Back in high school (in the 60s), I had a science teacher who did a good illustration of it all. He made the usual demo of a spectrum using a prism, on a sheet of white paper. Then he had students come up and mark the visible ends of the spectrum, covering up each student's marks with another sheet of paper before the next student made their marks. The result was two columns of dots that didn't line up at all; their variants was around 10% of the width of the spectrum. I'd made marks that I could identify, and saw that my UV mark was right at the average point, while my IR mark was one of the farthest out. This explained some things I'd already noticed about the ways that different people saw colors.

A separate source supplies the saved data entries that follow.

TlSe-type KInS2 (space group I4/mcm, #140) by MACE-MPA-0 (machine-learned potential) => atomic volume 27 Å³ per atom; vs experiment: KInS2 (C2/c): volume = 27.91 Å³/atom (diffraction)
Pb2ZrSnO6 (space group Pmm2, #25) by r2SCAN => atomic volume 14 Å³ per atom
AgCu2Al (space group R3m, #160) by r2SCAN => atomic volume 14 Å³ per atom
NbZr3O8 (space group I4/mmm, #139), at a pressure of 1.5 GPa by PBE => atomic volume 11 Å³ per atom
antiperovskite Rb3AuO (space group Pm-3m) by SevenNet-0 (machine-learned potential) => atomic volume 35 Å³ per atom; vs experiment: volume = 33.29 Å³/atom (diffraction)
MnFeCo6 (space group P4/mmm, #123), biaxially strained by +1.6% in the (110) plane by PBEsol (remark: doubtful) => atomic volume 11 Å³ per atom
Rb3ScI6 (space group Fm-3m, #225) by PBE => atomic volume 52 Å³ per atom
AgCuHg (space group Imma) by PW91 => atomic volume 17 Å³ per atom
hcp Cr (space group P63/mmc, #194) by PBEsol => atomic volume 12 Å³ per atom; vs experiment: Cr (Im-3m): volume = 11.99 Å³/atom (diffraction)
beta-quartz SiO2 by PET-OMat-S (machine-learned potential) => atomic volume 14 Å³ per atom; vs experiment: volume = 13.23 Å³/atom (diffraction)
ordered AlSe0.5S0.5 (space group R3m, #160) by LDA => atomic volume 22 Å³ per atom
SrCaZrTiO6 (space group P-42c, #112), +1% [001] uniaxial strain by rigid-ion Morse (force field) => atomic volume 13 Å³ per atom
LiCa4GaAs4 (space group Cm, #8), +2.4% [001] uniaxial strain by PBE => atomic volume 25 Å³ per atom
VRuSi (space group F-43m, #216) by r2SCAN => atomic volume 15 Å³ per atom
TaAs (space group I41md, #109), biaxially strained by -2.25% in the (001) plane by SevenNet-0+D3(BJ) (machine-learned potential) => atomic volume 17 Å³ per atom
ZrTi3O8 (space group P1) by LDA => atomic volume 12 Å³ per atom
First-principles data

[r²SCAN+U] tetragonal BiMg₃₀VO₃₂ in P4/mmm, No. 123: oxygen 2p occupation number per atom = 5.5, oxygen 2p band centre (filled states only, valence band top at zero) = -6.84 eV
[r2SCAN] HfCuAl2 in Cmcm: ε_1 at 633 nm = 0.26, absorptive part ε_2 of the complex permittivity for 633 nm light = 18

This has been known to the photography industry since color film was first produced. Different varieties of film (and now CCDs) have different sensitivities, and different photographers have different preferences for brands of film based on this.
One of my funny personal anecdotes on the topic was once (in Jr High, as I recall), I asked some visitors why the front-left panel of their car was a different color than the rest of the car. They gave me a funny look, then said the car was all black, which everyone else present agreed with. I objected that only that one panel was black; the rest of the car was a deep red. This got me more funny looks, and the fellow who owned the car said that the car had been in a minor accident that damaged the front-left panel, so it was replaced. After that, my family thought I had something called "black-red color blindness" (which is odd, because I was actually the only one without that defect ;-). I was taken to an optometrist, who verified the "condition", but assured my parents that it wasn't a significant problem, and didn't need treating. Actually, there was a simple treatment: glasses that block near-IR light, and I've accidentally got several sunglasses that do just that, making for oddly muted reds.
As I got more into photography, I eventually noticed that my eyes have slightly different color vision, with things looking slightly bluer in the left eye and slightly redder in the right eye. This seems to be extremely common, actually, though most people don't notice it until it's mentioned and they start trying to spot it in different lighting condition. (Hint: It's often easier to spot in lower-light conditions, and difficult in full sunlight.)